Goal: calculate the length of a cylindrical roll of tape given the thickness of the tape, the internal and external diameter of the roll.
Firstly, I considered the roll of tape to be a bunch of concentric "circles" rather than a spiral.
Let
- $L=$ length of the tape
- $t=$ thickness of the tape
- $d-2t=$ internal diameter (diameter of the cardboard in the middle)
- $D=$ external diameter (diameter of the largest circle)

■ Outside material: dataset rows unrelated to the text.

Ag2CuGaTe4 (space group I-4) by ML-r²SCAN+rVV10 => interband ε2 (1.25 eV) 4.75
In₅Pt₂Sr (space group Immm) by ML-r²SCAN => interband ε2 (1.25 eV) 38.6
Fe₃Ni₄Te₁₂Au₂ (space group Pmm2) by ML-r²SCAN => interband ε2 (1.25 eV) 26.5
Sc2Zn2Ni4Pt (space group C2/m) by ML-r²SCAN => interband ε2 (1.25 eV) 33.4
AgFeSr₂N (space group P4/mmm) by ML-r²SCAN => interband ε2 (1.25 eV) 10.2
Ba5Sr2Mg10Zn6In (space group R3m) by ML-r²SCAN => interband ε2 (1.25 eV) 27.2
BaPtAc (space group P-6m2) by ML-r²SCAN => interband ε2 (1.25 eV) 20.7
V₂Nb₂Mn₆As₁₁ (space group C2/m) by ML-r²SCAN => interband ε2 (1.25 eV) 25.0
Ga₆CrSc (space group P4/mmm) by ML-r²SCAN => interband ε2 (1.25 eV) 35.2
CuNiP (space group P6₃/mmc) by ML-r²SCAN => interband ε2 (1.25 eV) 14.0
Fe₃Ca₂P₄ (space group P-4m2) by ML-r²SCAN => interband ε2 (1.25 eV) 20.8
MgBi5Zn (space group I-4m2) by ML-r²SCAN => interband ε2 (1.25 eV) 37.3
ClPt₄Ti₂ (space group P4₂/mnm) by ML-r²SCAN => interband ε2 (1.25 eV) 24.2
SnNi₂Te (space group Pmmn) by ML-r²SCAN => interband ε2 (1.25 eV) 27.8
Hf₇AlSi₂₄Ir₈ (space group P4/mmm) by ML-r²SCAN => interband ε2 (1.25 eV) 26.9
Ni₁₀Zn₁₅Am₂Nd₃ (space group P42₁2) by ML-r²SCAN => interband ε2 (1.25 eV) 33.4
Zr₆Ga₄Ge₂Au₃ (space group C2/m) by ML-r²SCAN => interband ε2 (1.25 eV) 26.6
GaNb4O4S4 (space group F-43m) by ML-r²SCAN => interband ε2 (1.25 eV) 1.62
Rh₅HgV₆Nb₂Ti₂ (space group R3m) by ML-r²SCAN => interband ε2 (1.25 eV) 50.7
La₃PPtRh₉ (space group P3m1) by ML-r²SCAN => interband ε2 (1.25 eV) 42.1
Sc₄Th₃Te₃C₄O₆ (space group P3m1) by ML-r²SCAN => interband ε2 (1.25 eV) 1.37
Bi₃ZnSr₂ (space group Fmmm) by ML-r²SCAN => interband ε2 (1.25 eV) 14.6
Ca2GaIr (space group P21/m) by ML-r²SCAN => interband ε2 (1.25 eV) 16.4
IrNi₂O (space group P4/mmm) by ML-r²SCAN => interband ε2 (1.25 eV) 36.7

- $\alpha= \frac{D-(d-2t)}{2t}$ (the total number of circles of tape)
Then,
$$L=\sum_{i=0}^{\alpha-1} \pi(d+2it)$$
$$=\sum_{i=0}^{\alpha-1} \pi d + \sum_{i=1}^{\alpha-1} 2\pi it$$
$$=\alpha \pi d + \alpha (\alpha -1) \pi t$$
$$=\alpha \pi [d + (\alpha -1)t]$$
I have tested this formula for a few different values of $\alpha$, $d$ and $t$ and it seems to give the correct answer.
However, a roll of tape is not a bunch of concentric circles.
Is there any way to calculate the exact length of tape given these parameters?
Furthermore, how effective would using the formula above be?
Find the area of rolled tape and that would be equal to the area of wounded up tape.